I am not quite satisfied about the incubating males: there is so little difference in conspicuousness between the sexes.— I wish with all my heart I could could go the whole length with you.— You seem to think that male birds probably select the most beautiful females; I must feel some doubt on this head, for I can find no evidence of it. Though I am writing so carping a note, I admire the article thoroughily.—
And now I want to ask a question.— When female Butterflies
are more brilliant than their males you believe that they have
in most cases or in all cases been rendered brilliant so as to
mimic some other species & thus escape danger. But can you
account for the males not having been rendered equally
brilliant & equally protected. Although it may be most for
the welfare of the species that the female should be
protected, yet it would be some advantage, certainly no
disadvantage, for the unfortunate male to enjoy an equal
immunity from danger. For my part, I should say that the female
alone had happened to vary in the right manner, & that the
beneficial variations had been transmitted to the same sex
alone.— Believing in this, I can see no improbability (but
from analogy of domestic animals a strong probability) that
variations leading to beauty must often have occurred in the
males alone, & been transmitted to that sex alone. Thus I sh
I hope that your Eastern Book progresses well—
My dear Wallace | Yours sincerely | C. Darwin
- f1 6121.f1The year is established by the reference to A. R. Wallace 1868 (see n. 2, below).
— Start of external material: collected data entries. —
| Formula | Space group | System | Theory | Remark | Result | observed |
|---|---|---|---|---|---|---|
| Hg$_4$MgSTe$_4$ | I$\bar{4}$m2 | at 1.5 GPa | HISS+SOC | - | computed min. direct gap 0.683 eV | - |
| Be$_2$Li$_3$NaS$_4$ | Cm | at 8 GPa | LMBJ | - | computed min. direct gap 5.429 eV | - |
| YNaSeTe | I2$_1$2$_1$2$_1$ | ε$_{biax}$ = +1.6% in the (001) plane, all other strains zero | r2SCAN | - | computed min. direct gap 2.762 eV | - |
| Rh3P3I5Cl | P31m | - | HSE06+D3(BJ) | - | computed min. direct gap 0.561 eV | - |
| Ag$_3$ScAs$_2$O$_8$ | C2/m | at 8 GPa | M06-2X | - | computed min. direct gap 6.418 eV | - |
| SeOF2 | Pca21 | at 2 GPa | LDA | - | computed min. direct gap 3.780 eV | - |
| SnO | Fm$\bar{3}$m | - | WC+SOC | doubtful: the gap is so narrow that the bands may be crossed or inverted | computed min. direct gap 0.104 eV | SnO (P4/nmm): smallest direct gap = 2.5 eV |
| Au$_2$RbCsTe$_2$Se$_4$ | C2 | under uniaxial strain of +1% in the [100] direction | HSE06 | - | computed min. direct gap 2.005 eV | - |
| MgGeN$_2$ | R3m | - | LDA | - | computed min. direct gap 0.276 eV | MgGeN2 (Pna21): band gap = 4.28 eV (film, optical transmittance) |
| Bi$_3$SbSe$_2$Te$_4$ | R3m | under uniaxial strain of -1.5% in the [1$\bar{1}$00] direction | HSE06+D3(BJ) | - | computed min. direct gap 0.641 eV; strain energy 1.274 meV/atom; uniaxial stress (tension positive) -0.898 GPa | - |
| Al$_2$PSb | R3m | - | rSCAN | - | computed min. direct gap 0.873 eV | - |
| InPt$_2$Ti$_2$Sb | I$\bar{4}$2d | - | HSE06 | - | computed min. direct gap 1.292 eV | - |
| TiO$_2$-II | - | +3.6% shear deformation between [001] and [100] | mBEEF | - | computed min. direct gap 3.109 eV | unstrained TiO2 (anatase, I41/amd): smallest direct gap = 3.5 eV |
| NaGeCl3 | R3c | +0.75% biaxial strain in the (0001) plane | GAM | - | computed min. direct gap 3.791 eV | - |
| Au2HgCl3I | P1 | - | HSE06 | - | computed min. direct gap 2.458 eV | - |
| Zn$_2$MgO$_3$ | P3m1 | - | r²SCAN0 | - | computed min. direct gap 3.997 eV | Zn2MgO3 (alloy, P63mc): band gap = 3.99 eV (film, optical transmission) |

compound; symmetry; case; method; remark; maximum site-projected spin moment [μB]
K₂H₆CoP₂O₈; C2/m; -; r²SCAN+rVV10; -; 2.663
BaPb₂S₃; P3̄m1; neutral Pb_S (next to 6 Pb), simulation box of 24 atoms; r2SCAN; doubtful; 0.571
LaMn₂BSi₂; P4/mmm; -; r2SCAN; -; 1.091
Mn2Ge; I4/mmm; (001) surface, 12.3 Å film; LDA; -; 4.085
A-site-ordered perovskite LaFe₄Cu₃O₁₂; -; neutral Cu_Fe, simulation box of 40 atoms; HSE12s; doubtful; 4.217
Sm₂Ti₂O₅S₂; I4/mmm; -; HSE06; -; 4.936
Nb₂VS₆; P3̄1m; -; HISS; -; 2.199
Hf₃VS₄Se₄; Pm; -; r²SCAN+D3(BJ); doubtful: the cells may be in different spin or electronic states, so their differences needn't come from the stated change; 1.412
Cs₂LiFeCl₆; -; (110)-oriented film, ~14 Å thick; PBEsol; not the ground state; 3.868
Mg₃MnO₄ (100); I4/mmm; 6.4 Å slab; BEEF-vdW; not the ground state; 4.446
MnSe₂O₅ (001); C2/c; 10.2 Å slab; HSE06; -; 4.449
Ba₂UCuO₆ (100); I4/m; 11.4 Å slab; r2SCAN; -; 0.642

- f2 6121.f2CD refers to Wallace's paper `A theory of birds' nests', which appeared in the April 1868 issue of Journal of Travel and Natural History (A. R. Wallace 1868).
- f3 6121.f3Wallace had argued that birds with both sexes brightly coloured built concealed nests while those with only one of the sexes brightly coloured built open nests (A. R. Wallace 1868, p. 78).
- f4 6121.f4Wallace had given examples of birds in which the female was more brightly coloured than the male and noted that in these rare cases the male incubated the eggs (A. R. Wallace 1868, pp. 83--4).
- f5 6121.f5CD probably refers to a passage where Wallace states that `the normal action of `sexual selection' is to develop colour and beauty in both sexes, by the preservation and multiplication of all varieties of colour in either sex which are pleasing to the other' (A. R. Wallace 1868, p. 82).
- f6 6121.f6See, for example, A. R. Wallace 1866 and [A. R. Wallace] 1867b, pp. 24--5.
- f7 6121.f7CD refers to The Malay Archipelago (A. R. Wallace 1869). CD had encouraged Wallace to write the book (see letter from A. R. Wallace, 7 February 1868, n. 4, and letter to A. R. Wallace, 22 February ).